Tony is in his first season with a Fendt® Momentum™ planter, and this massive specimen is a far cry from his first experience with a planter, which he got when he was five years old.

Seriously.

“My dad told me, ‘You’re not gonna get your corn planter until you know your ABCs,’” says Tony. “So I got my ABCs done, and I got my corn planter.”

It takes a minute to realize he’s talking about a toy. That becomes clear when he describes the grain bin system he built to go with it, a collection of wooden spools he was gluing to the floor, when his mom interrupted him. “You can’t glue that to the floor,” he recalls her saying, with a big laugh. “I was gluing it all together, I was making one,” he says. “I was my own engineer already, following dad’s footsteps.”

On a day like today, though, it might be good to just glue everything down. It’s time to plant; no time to waste, as per usual when planting season comes around. But when Tony opens the shop door, the wind whips in fast. It’s a steady 20 miles an hour, gusting to 35 or more. His recent upgrade in planter technology lets him move confidently into the field.

“It’s kind of up to you as the farmer to get that seed placed right,” he says.
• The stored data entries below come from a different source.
formula  space group  case  functional  remark  result
the reaction Al(CH3CH(CH2)CH3)3Cl* + Cu* → Al(CH3CH(CH2)CH3)2Cl* + Cu(CH3CH(CH2)CH3)* on Al-terminated θ-CuAl2(001)  -  -  harmonic transition-state theory on RPBE//rev-vdW-DF2  the saddle is only one stage's, and another may be higher; DFT didn't follow the whole path; the saddle is mainly another motion than the bond's breaking  log10 of the backward rate constant in site⁻¹ s⁻¹ at 300 °C and unit coverages 4.7
decomposition of surface-bound SiCl2F to SiClF* and Cl* on Ru/Si-terminated CsCl-type RuSi (110)  -  -  optB88-vdW//rev-vdW-DF2  the same calculation in rev-vdW-DF2 missed its lab check; the saddle is mainly another motion than the bond's breaking  energy barrier for the surface reaction from the adsorbed initial state 0.90 eV
Ba-substituted polar orthorhombic ZrO2 with Ba on 3.12% of cation sites and 1.56% of the O sites vacant to compensate it  -  one Zr31BaO63 quasi-random supercell as a single-domain (111) film, equibiaxial strain of -1%, Voigt axes set with 1 on the long axis and 3 on the polarization vector counted from the fluorite structure  DFT (r2SCAN)  not checked against measurements  elastic tensor component C11 363 GPa; elastic tensor component C22 355 GPa; elastic tensor component C33 357 GPa; elastic tensor component C23 118 GPa; elastic tensor component C13 109 GPa; elastic tensor component C12 138 GPa
zinc-blende gallium arsenide  -  substitutional Ca impurity at the Ga site (Ca_Ga), charge state -1, free-carrier scattering neglected  PBEsol (partly with r²SCAN force constants) + T-matrix and Boltzmann transport  the same calculation in r2SCAN missed its lab check on dopants that give free carriers; the defect's scattering is probably a little low; from a small supercell, whose images affect the defect strongly  lattice thermal conductivity κL (300 K, 1e17 defects/cm³) 35.8 W/(m·K); lattice thermal conductivity at 300 K for a defect concentration of 1 × 10¹⁸ cm⁻³ 34.5 W/(m·K); κL at 300 K with 1 × 10¹⁹ defects/cm³ 28.7 W/(m·K); lattice contribution to the thermal conductivity at 300 K with 1 × 10²⁰ defects per cm³ 17.0 W/(m·K); phonon heat conductivity for 1 × 10²¹ defects per cubic centimeter at 300 K 7.04 W/(m·K)
coherent epitaxial Hf film on V(100)  -  -  DFT-PBEsol  the same calculation in r2SCAN+rVV10 missed its lab check on wetting  layer 1 addition energy per atom, relative to the equilibrium bulk metal (negative: wets) -0.33 eV; formation energy per atom of monolayer 2 relative to the unstrained bulk metal 0.30 eV; formation energy per atom of monolayer 3 relative to the unstrained bulk metal -0.03 eV; change in surface free energy from the first ML at 0 K, with the metal chemical potential set to the bulk metal -0.60 J/m2; per-atom atomization energy of the first adsorbed monolayer, to free atoms and the bare substrate 7.39 eV; first-monolayer subsurface energy relative to the surface overlayer, per atom (negative if burial is favoured) 1.12 eV
reaction MoCp(CO)2(NO)(g) + 4 HCOOH(g) → Mo(s) + 11 CO(g) + 13/2 H2(g) + 1/2 N2(g)  -  -  optB88-vdW//rev-vdW-DF2  this method missed its lab check, putting depositions too far uphill  electronic reaction energy ΔEr 10.68 eV; Gibbs reaction energy at 200 °C, all gases at 1 bar each 0.09 eV; Gibbs reaction energy at 300 °C, all gases at 1 bar each -1.73 eV; Gibbs reaction energy at 400 °C, all gases at 1 bar each -3.55 eV
3-atom Ag cluster on bare Ta-terminated θ-TaN(0001)  -  best structure from the search, no reaction with the substrate  RPBE  the same calculation in r2SCAN+rVV10 missed its lab check  −E_form per atom of the adsorbed cluster, relative to isolated adatoms (positive = stable) -0.04 eV; detachment energy of one atom to an isolated adatom -0.06 eV; energy per atom relative to the bulk metal -0.53 eV; energy released per atom on forming the adsorbed cluster from free gas-phase atoms (positive if exothermic) 2.55 eV
clean Ru(0001) surface  -  reaction [C2H5O]* + Ru(chd)(CO)3 → [C2H5O]Ru(chd)(CO)2* + CO (Ru(chd)(CO)3 = tricarbonyl(1,3-cyclohexadiene)ruthenium) at a full inhibitor layer of ethanol (bound by EtOH → C2H5O* + ½ H2; 5.7 per nm²), simulation cell cross-section 1.57 nm²  r²SCAN+rVV10  not checked against measurements; a spectator ligand has slipped on or left its metal  reaction energy with the products still adsorbed, referenced to the separated reactants -0.85 eV; reaction energy including product desorption, relative to the separated reactants 0.83 eV
cation-deficient wurtzite Al0.83Sc0.17N with 2.08% of cation sites vacant to compensate O on 6.25% of anion sites  -  fully relaxed Al39Sc8N45O3 supercell, one special quasi-random structure  DFT-PBEsol  -  ε11^S (static, ⊥ c) 8.92; κ33 (static, fixed strain) 12.87
bare TiN(100) slab  -  reaction AlMe3 → C3H8Al* + H* (by C-H scission, with the H going to the surface's N; AlMe3 = trimethylaluminium), simulation cell cross-section 1.16 nm²  r²SCAN+rVV10  -  dTS(H–N) of the bond formed in the reaction 1.17 angstrom; dTS(C–H) of the bond cleaved in the reaction 1.71 angstrom; minimum possible magnitude of the transition state's imaginary frequency 562 cm-1
clean Co(0001) surface  -  bis(cyclopentadienyl)cobalt adsorbed on a full inhibitor layer of aniline (bound by aniline → C6H6N* + ½ H2; 2.0 per nm²), less one molecule per cell,, at a gas pressure of 10 Pa, in a 1.47 nm² simulation cell  transition-state theory on r²SCAN+rVV10  not checked against measurements; with estimated vibrations  common logarithm of the fraction of sites occupied by the intact molecule at equilibrium at 250 °C, disregarding reactions -3.5
adlayer of AlF on Al-terminated γ-TiAl(110)  -  cell cross-section 1.37 nm^2  optB88-vdW//rev-vdW-DF2  not checked against measurements; lies above a mixture of thinner and denser layers in rev-vdW-DF2  ΔE_ads per adsorbate (mean, 6.6 nm^-2, negative = exothermic) -1.95 eV
lone Rh adatom on a suspended 1H-MoS2 sheet, one layer thick, strained 6% in biaxial tension, with two nearest S vacancies on opposite surfaces  -  -  r²SCAN+rVV10  not checked against measurements; assumes that the spin changes freely; leaving the opening costs more  penetration barrier through the sheet from the landing site 0.39 eV
Mo self-diffusion along the coincidence interface of Mo(110) with TiN(001)  -  surface cell ratio 12:10, misorientation 26.2°, ε1 = -1.9% and ε2 = -4.1% in TiN  DFT (r2SCAN)  this method missed its lab check; an idealized interface  Em(V_Mo) along [-111] 1.27 eV; Em(V_Mo) along [1-12] 1.68 eV; Mo self-interstitial Em ∥ [-111] 1.10 eV; Mo self-interstitial Em ∥ [1-12] 1.10 eV
AlN(10-10) with one OH on each surface Al atom and one H on each surface N atom  -  surface O atom (bonded to H and Al, and to Hf of the adsorbate; donating an H bond to O; level with the adsorbate-free surface's top heavy atom) beside the adsorbed product of the step O-H* + HfCl4 → O-HfCl3* + HCl, surface concentration Γ = 1.08 nm⁻²  r²SCAN on r²SCAN+rVV10 geometries  the surface is metastable, as it has a lower form; the product may have lower forms  ground-state q_Bader(O) -1.49 e; Bader charge on O in the core-hole state, including the charge of the hole -0.90 e
amorphous Ga-Zn mixed oxide with a molar Ga-to-Zn ratio of 1:2  -  O atom (bonded to 3 Ga; 4.00 Å from the defect) at interstitial H (charge +1; as a hydroxyl; nearest metals Ga at 2.4 Å, Zn at 2.4 Å, Zn at 2.4 Å, Zn at 2.7 Å and Zn at 2.9 Å)  DFT (r2SCAN)  such values missed their lab check; a learned potential made the glass; includes a lasting rearrangement of the glass  ¹⁷O quadrupolar coupling constant C_Q 5.62 MHz; EFG asymmetry parameter η 0.49
monoclinic hafnium oxide  -  Ni interstitial (Ni_i), charge -1, spin 1/2, about C1 symmetry, nucleus: Hf with 7 O at 2.10 to 2.29 Å and 1 Ni at 2.61 Å, 2.61 Å from the atom with the most spin  PBEsol on HSE06 geometries  this charge is never the stable one  Voronoi atomic spin population ρ 0.062 electrons
coherent epitaxial Cu film on Al(111)  -  θ = 3 ML  r²SCAN+rVV10  -  work function 4.46 eV; shortest bond from the contact layer to a substrate Al atom 2.54 angstrom; unsigned Hirshfeld spin moment per atom in the outermost layer 0.00 μB; first moment of the top layer's d-projected DOS relative to EF -2.26 eV
Si(100)-(2×1) with the dangling bond of every dimer atom saturated by one Cl  -  surface Si atom (bonded to Cl and 2 Si, and to S of the adsorbate; 1.9 Å below the adsorbate-free surface's top heavy atom) beside reacted SO2 (inserted into a surface Si-Si bond), surface concentration Γ = 0.85 nm⁻²  r²SCAN ΔSCF on r²SCAN+rVV10 geometries  its lab check passed, but had no case like this; other products may be lower  Si 2p3/2 core-level binding energy (CLBE, from the surface's pre-adsorption vacuum level, aligned to one measured peak) 105.94 eV; ΔBE(Si 2p3/2) vs. the substrate peak 1.02 eV; Si 2p3/2 initial-state shift vs. the substrate line 0.76 eV; ΔBE_final(Si 2p3/2) vs. substrate peak 0.26 eV
gas-phase dissociative ionization e⁻ + Co(CO)(NO)(SMe2) → Co(CO)(SMe2)⁺ + NO + 2 e⁻  -  -  ωB97M-V//ωB97X-D3(BJ)  not checked against measurements; spin-contaminated  0 K thermochemical limit for the reaction 7.33 eV
interstitial H near the interface of amorphous HfO2 on amorphous InGa3Zn2O8  -  3.4 Å into the amorphous HfO2 from interface 2, bonded to 1 O at charge +1, bonded to 2 Hf at charge -1  hybrid DFT (HSE06)  one site in one model; one charge is only metastable; this method missed its lab check  (+1/0) charge transition level above the a-InGa3Zn2O8 VBM 5.27 eV; conduction band minimum of amorphous InGa3Zn2O8 minus the (+1/0) charge transition level -2.41 eV; (+1/0) charge transition level above the a-HfO2 VBM 5.19 eV; conduction band minimum of amorphous HfO2 minus the (+1/0) charge transition level 0.37 eV; (+1/-1) charge transition level above the a-InGa3Zn2O8 VBM 3.65 eV; conduction band minimum of amorphous InGa3Zn2O8 minus the (+1/-1) charge transition level -0.79 eV
fluorinated α-Al2O3(0001) with 10.2×10¹⁴ F/cm²  -  reaction Al* + 3 F* + HI(g) → Al vacancy + AlF2I(g) + HF(g) at a top Al atom (originally bonded to 3 F and 3 O), reconstructed surface, 1.37 nm² cell  RPBE//r²SCAN+rVV10  r2SCAN+rVV10 missed its lab check on which materials etch; the starting site has a lower form; the surface has many rebuilt forms, and lower ones may exist  overall reaction energy per removed atom 3.12 eV
AuAl2  Fm-3m  O migration by the interstitial mechanism  RPBE on rescaled r²SCAN geometries  not checked against measurements  migration barrier for 3D diffusion without ZPE correction 0.19 eV; 3D diffusion barrier with r2SCAN zero-point correction 0.17 eV
hafnium nitride  Fm-3m  migration of the Ta interstitial  RPBE on r²SCAN geometries  not checked against measurements  Em (3D) 1.61 eV; transition-state solution energy of Ta, highest saddle, vs. elemental bulk Ta 12.71 eV
cation-codoped polar orthorhombic ZrO2 containing Ga (3.12% of cation sites) and Ta (3.12% of cation sites)  -  fully relaxed Zr30GaTaO64 supercell, one special quasi-random structure  r²SCAN+rVV10  -  mean Born dynamical charge of Ga 3.69 e; mean Born dynamical charge of Zr 5.37 e; mean Born dynamical charge of Ta 6.33 e; mean Born dynamical charge of O -2.67 e
amorphous multicomponent oxide with In, Ga and Zn cations in a mole ratio of 2:1:1  -  O atom (bonded to 2 Ga and 2 Zn; to 1 Ga and 3 Zn without the defect; 2.69 Å from the defect) at an O vacancy holding two H (charge 0; as two H on metals; the missing O was bonded to 2 Ga and 1 Zn; nearest metals Ga at 1.9 Å, Zn at 1.9 Å, Ga at 2.2 Å, Ga at 2.8 Å and In at 3.6 Å)  HSE06 on r²SCAN geometries  such values missed their lab check; a learned potential made the glass; includes a lasting rearrangement of the glass; the sign means little, as η is near 1  ¹⁷O quadrupolar coupling constant C_Q -2.41 MHz
the gas-phase dissociative electron attachment e⁻ + GeH3(OMe) → GeH2(OMe)⁻ + H  -  -  B2GP-PLYP-D3(BJ)//ωB97X-D3(BJ)  not checked against measurements  0 K thermochemical limit for the reaction 1.71 eV
SiIN(C(CH3)(NCH(CH3)2))(CH(CH3)2)* dissociation to SiI* + iPr-MeAMD* over the nickel-terminated (100) facet of δ-Ni2Si (lattice constants b < a < c)  -  iPr-amd: N,N'-diisopropylacetamidinate  r²SCAN+rVV10//rev-vdW-DF2  the same calculation in rev-vdW-DF2 missed its lab check; the surface itself rearranges; the barrier may be too low, as DFT didn't follow the whole path  energy barrier for the surface reaction from the adsorbed initial state 0.86 eV
the gas-phase abstraction Ru(cymene)(chd) + H → Ru(cyclo[C(C(CH3)2)CHCHC(CH3)CHCH])(chd) + H2  -  chd: 1,3-cyclohexadiene, cymene: p-cymene  PW6B95-D3(BJ)//ωB97X-D3(BJ)  the same calculation in ωB97M-V missed its lab check on activation energies  Δ‡H at 298 K (doublet PES, referenced to separated reactants) 6.5 kJ mol⁻¹
H* + Mo(OH)Cl4* → H2O* + MoCl4* on Si-terminated Mo3Si(110)  -  -  optB88-vdW//rev-vdW-DF2  the same calculation in rev-vdW-DF2 missed its lab check; only an estimate, as no saddle converged; further bonds break past the saddle  E_act vs. separately adsorbed reactants 1.25 eV
dissociative attachment process e + CH3CHF2 → H⁻ + CH3CF2 in the gas phase  -  parent molecule: 1,1-difluoroethane  B2GP-PLYP-D3(BJ)//ωB97X-D3(BJ)  not checked against measurements  0 K thermochemical limit for the reaction 3.67 eV
gas-phase reaction As(OMe)3 → As(OMe)2 + OMe  -  -  a collision-limit estimate on CCSD(T)//PBE0-D3(BJ)  not checked against measurements  common logarithm of an upper bound on the high-pressure-limit rate constant in s⁻¹ at 200 °C -17.3; common logarithm of an upper bound on the high-pressure-limit rate constant in s⁻¹ at 300 °C -10.9; common logarithm of an upper bound on the high-pressure-limit rate constant in s⁻¹ at 400 °C -6.5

So, on a day like today, with the wind screaming, “you like to have your ducks in a row,” he says.

—–

That doesn’t seem to be a problem for Tony. “I grew up learning to multitask,” he says. At its peak, Hegemann Sunflower Sales and Service was distributing for 75 companies, including the iconic Sunflower brand out of Beloit, Kansas, that is the family business namesake. The inventory for sale on TractorHouse.com is still diverse.

But given the conditions today, “helping people” might be the easiest, most pleasant part of Tony’s planting season. “Farming in Nebraska is a real challenge because we’re not flat,” says Tony. And, “it’s not high-grade soil.” Tony farms corn and soybeans, full rotation. “And, we do some cover crops to preserve the soil,” he says, noting again the “trials and tribulations of weather today.”
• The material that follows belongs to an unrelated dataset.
Simulation summary

Ti2CoAl2 in R3m | SevenNet-0 (machine-learned potential) | bulk modulus: 136 GPa
TiHf3Sr4O11 in Pm, no. 6 | r²SCAN | volume: 14.1 Å³/atom
RePbF6 in R-3m, no. 166 | r²SCAN | volume: 13.8 Å³/atom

Some of the soils, “We no-till, some we will do a deep ripping, just a single pass,” he says. All the prep and planting lend way to the stress of the growing season, when Nebraska becomes “the irrigation capital of the world,” he says, in July and August.
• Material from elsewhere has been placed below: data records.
compound	symmetry	system	method	result
ErRu2Sn	I4/mmm	-	HSE12s	mean density of states in a window of roughly ±0.4 eV centred on EF 0.643 states/eV per atom; degree of spin polarisation around EF -5.59 %; largest single-site spin moment (m_max) 3.049 μ_B
Hf₂Mn₃Ga	R-3m	Zr substituting for Hf (ZrHf), 1/8 substitution	GGA-PBEsol	substitutional energy 0.06 eV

At the HSE06+D3 level, HgZnSeS (R3m) shows an E<sub>f</sub> of -0.55 eV atom⁻¹. According to the study of a defect (r2SCAN+rVV10, against HSE06's band edges), a hydrogen interstitial defect in DyInS<sub>2</sub> (R-3m) has a defect formation energy at mid-gap under the most favorable growth conditions of 1.40 eV and a formation energy of interstitial H⁺ with the Fermi level at the valence band maximum of 1.31 eV.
DFT results

RPBE//r2SCAN+rVV10 predicts that the reaction GeH3SiH3(g) → GeH3* + SiH3* (dissociative adsorption) at two neighbouring rebonded atoms at a step's foot (bare Si and bare Si) on otherwise H-covered Si(001)-2×1 with rebonded SB steps (4.73 nm² cell) (remark: not checked against measurements; other bonds change too; the product isn't quite the equation's) has a reaction energy (from the separated reactants to the product) of -0.79 eV.
GGA-PBEsol gives Si-substituted Pca2₁ ZrO2, 6.25% of cation sites (0% biaxial strain relative to the polar phase's (001) plane, lowest-energy orientation for this phase, one Zr30Si2O64 SQS cell) (remark: not checked against measurements) a shortest edge of the pseudocubic cell of 5.038 Å, a middle edge of the pseudocubic cell of 5.042 Å and a longest edge of the pseudocubic cell of 5.290 Å.
r2SCAN+rVV10 gives Cu substituting for S in free-standing monolayer 2H-MoS2 (remark: not checked against measurements) a formation energy when neutral (from fcc Cu and α-S) of 3.80 eV.
GGA-PBEsol gives the band of the symmetric C-H stretch of CH3 bonded to N (2 modes per cell) at the reacting site after the step SiMe3(NMe2) → SiMe3* + NMe2* on bare AlN(10-10) (supercell cross-section 0.9 nm²) (remark: the product may have lower forms) a harmonic wavenumber (intensity-weighted mean) of 2813 cm-1.
r²SCAN predicts that zirconium dioxide (ZrO2) (space group P42/nmc) (tetragonal structure, in tension along [001], other stresses relaxed) (remark: past the first instability in r2SCAN; on a coarse k-mesh that may miss the band edges) has a band gap (at r2SCAN's highest stress) of 4.96 eV.
r2SCAN ΔSCF on r2SCAN+rVV10 geometries gives an O atom (in CHO2; bonded to C; accepting 3 H bonds from O) of reacted HCOOH (split into CHO2 (on Hf) and H (on O)) on hydroxylated m-HfO2(-111) with 2.3 terminal OH, 2.3 bridging OH and 2.3 H2O per nm² (adsorption density 0.76 nm⁻²) (remark: its lab check passed, but had no case like this; other products may be lower) a core-level O 1s binding energy (from the vacuum level of the adsorbate-free surface, calibrated to one measured line) of 536.90 eV, a core-level O 1s binding-energy shift (relative to the substrate's own line) of 2.16 eV, an initial-state part of the O 1s shift (relative to the substrate's own line) of 0.91 eV and a final-state (screening) part of the O 1s shift (relative to the substrate's own line) of 1.25 eV.
r2SCAN+rVV10 predicts that the band of the bend of OH bonded to two Al (mixed with the Mo-O stretch of O bonded to Al and Mo; the 2nd highest in wavenumber of 5 such; one mode per cell) at the reacting site after the step O-H* + MoCl5 → O-MoCl4* + HCl on surface-hydroxylated α-Al2O3(0001) with bridge-bonded OH at an areal density of 15.3 nm⁻² (supercell cross-section 1.4 nm²) (remark: the product may have lower forms) has a share of the named motion in the band of 63 %.
HSE06 on r2SCAN geometries gives an O atom (bonded to 2 In and 1 Ga; 3.17 Å from the defect) at an O vacancy holding one H (charge -1; as H on metal; the missing O was bonded to 1 In, 1 Ga and 1 Zn; nearest metals Zn at 1.6 Å, Ga at 2.1 Å, In at 2.7 Å, In at 3.6 Å and In at 3.7 Å) in InGaZnO4 (amorphous, low density, 5.24 g/cm³) (remark: such values missed their lab check; a learned potential made the glass; metals trap two of the electrons, and in HSE06 such forms are almost never as stable as charge +1; includes a lasting rearrangement of the glass) a quadrupole coupling C_Q of ¹⁷O of 4.96 MHz.
ωB97M-V/C-PCM//B3LYP-D4 gives aqueous Si-O bond scission in Si(OSiH3)2(CH3)-OSiH3 (low-k OSG cluster model) by 2 HF (extra explicit H2O: 3, etchant: 1 mol/L, preassociated, pathway: direct, no adduct) (remark: this method missed its lab check) a Gibbs energy of the reactant complex relative to the separated reactants (25 °C) of 38.2 kJ/mol, a Gibbs energy of the transition state relative to the separated reactants (Si-F forms, Si-O breaks and 5 H transfers, 25 °C) of 89.7 kJ/mol and a Gibbs energy of the product complex relative to the separated reactants (25 °C) of 35.2 kJ/mol.
B3LYP-D4/C-PCM with 12 explicit outer waters predicts that aqueous [Fe(NH3)3(OH)(H2O)2]⁺ (octahedral, quintet) has a mean bond length from Fe to ammonia of 2.217 Å, a mean bond length from Fe to hydroxide of 2.057 Å, a mean bond length from Fe to water of 2.316 Å, a number of hydrogen bonds donated to the outer waters of 9 and a number of hydrogen bonds accepted from the outer waters of 4.
HSE06 ΔSCF on r2SCAN geometries gives a metal with a share of the trapped electrons at interstitial H (charge -1; with two electrons trapped on metals) in amorphous mixed oxide of indium, gallium and zinc in the atomic proportions 1:1:4 (remark: not checked against measurements; a learned potential made the glass; some sites may ionize in a larger cell; some sites aren't minima in HSE06; some sites include a lasting rearrangement of the glass; most sites are probably less stable than at charge +1) a scatter (1σ) of the core-level In 3d binding-energy shift (over 16 sites where that is In) of 0.24 eV.
r2SCAN+rVV10 gives O-deficient orthorhombic Pca2_1 ZrO2 with uncompensated vacancies on 3.12% of the O sites (Zr32O62 cell, single-domain (001) film at -2% equibiaxial strain, index 1 for the long axis and 3 for the direction of polarization with respect to fluorite) a clamped-ion piezoelectric constant e33 of 0.71 C/m², an internal-strain part of the piezoelectric constant e33 of -2.14 C/m² and a clamped-ion elastic constant C33 of 419 GPa.
harmonic transition-state theory on rev-vdW-DF2 gives the dissociation of adsorbed CH3C(CH2)OH into adsorbed CH3C(CH)OH and adsorbed H on the Ru/Si-terminated (110) surface of CsCl-type RuSi (remark: this method missed its lab check on barriers) a log10 of the forward rate constant in s⁻¹ (200 °C) of 3.5, a log10 of the forward rate constant in s⁻¹ (300 °C) of 5.0, a log10 of the forward rate constant in s⁻¹ (400 °C) of 6.1, a log10 of the backward rate constant in s⁻¹ (300 °C, per site at unit coverages) of 7.3 and a log10 of the reaction probability per collision from the gas (300 °C) of -4.3.
harmonic transition-state theory on RPBE//rev-vdW-DF2 gives the reaction SiH2Cl2* → SiH2Cl* + Cl* on Si-terminated tetragonal WSi2(112) a log10 of the backward rate constant in s⁻¹ (300 °C, per site at unit coverages) of -3.9 and a log10 of the reaction probability per collision from the gas (300 °C) of -10.8.
rev-vdW-DF2 gives loss of one I atom from adsorbed SiHI2 to the surface, forming SiHI* and I*, on Si-terminated TiSi2 (C54) (111) (remark: this method missed its lab check) an activation barrier from the adsorbed reactant of 0.08 eV.
r2SCAN+rVV10 predicts that BCl3 adsorbed on bare rutile SnO2(110) (coverage 0.78 per nm², intact) (remark: at best metastable, as a reacted form is lower in r2SCAN+rVV10) has a shortest bond from adsorbate Cl to surface Sn of 2.53 Å, a shortest bond from adsorbate B to surface O of 1.50 Å and a largest change in B-Cl bond length on adsorption of 0.199 Å.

Cover crops and conservation efforts also help mitigate the vast differences in soil structure from one plot to another. “It’s crazy how you can drive ten miles and the soil structure changes, from sandy to heavy clay,” he says. Meanwhile, he says he envies the farmers further east in corn country. “I don’t want to pick on Illinois, but that would be great, farming there,” he laughs. “You don’t have those ditches and slopes to worry about. We are 18% slope one way 15 the other way,” he says. “We have to slow down for these deep canyon ditches; we’re not flat like…” he pauses, laughs: “Illinois.”

—–

Tony says his favorite part of farming is probably on the Hegemann Sunflower Sales and Service business side. “I take joy in helping somebody with a piece of equipment that helps their farm thrive,” he says. And on his own farm? “When we’re harvesting and I’m sitting in the combine, that’s my favorite time of farming,” he says.

Not planting?

“Planting is good, when all is good,” he laughs. “If we step back a few years, I don’t like to say it this way, but all we had was a set of idiot lights in front of us. It was a blinking light. And it said that you’re dropping seed,” he says. “Honestly, we didn’t know what we were doing unless we got a pocket knife out and went out there and dug to see if all the seeds are laying uniform.”

The challenges of farming on a slope, the time demands of beating weather to get the crop in the ground, and the yield consequences of improper seed depth and singulation all got Tony’s engineering gears turning. “I was to the point where I was almost going to build my own planter,” he says.

You get the feeling he could do it, but Tony finally found the right match for his challenges. “The planter… is the foundation of the farm,” he says. “Get that right, then you’re sailing good.”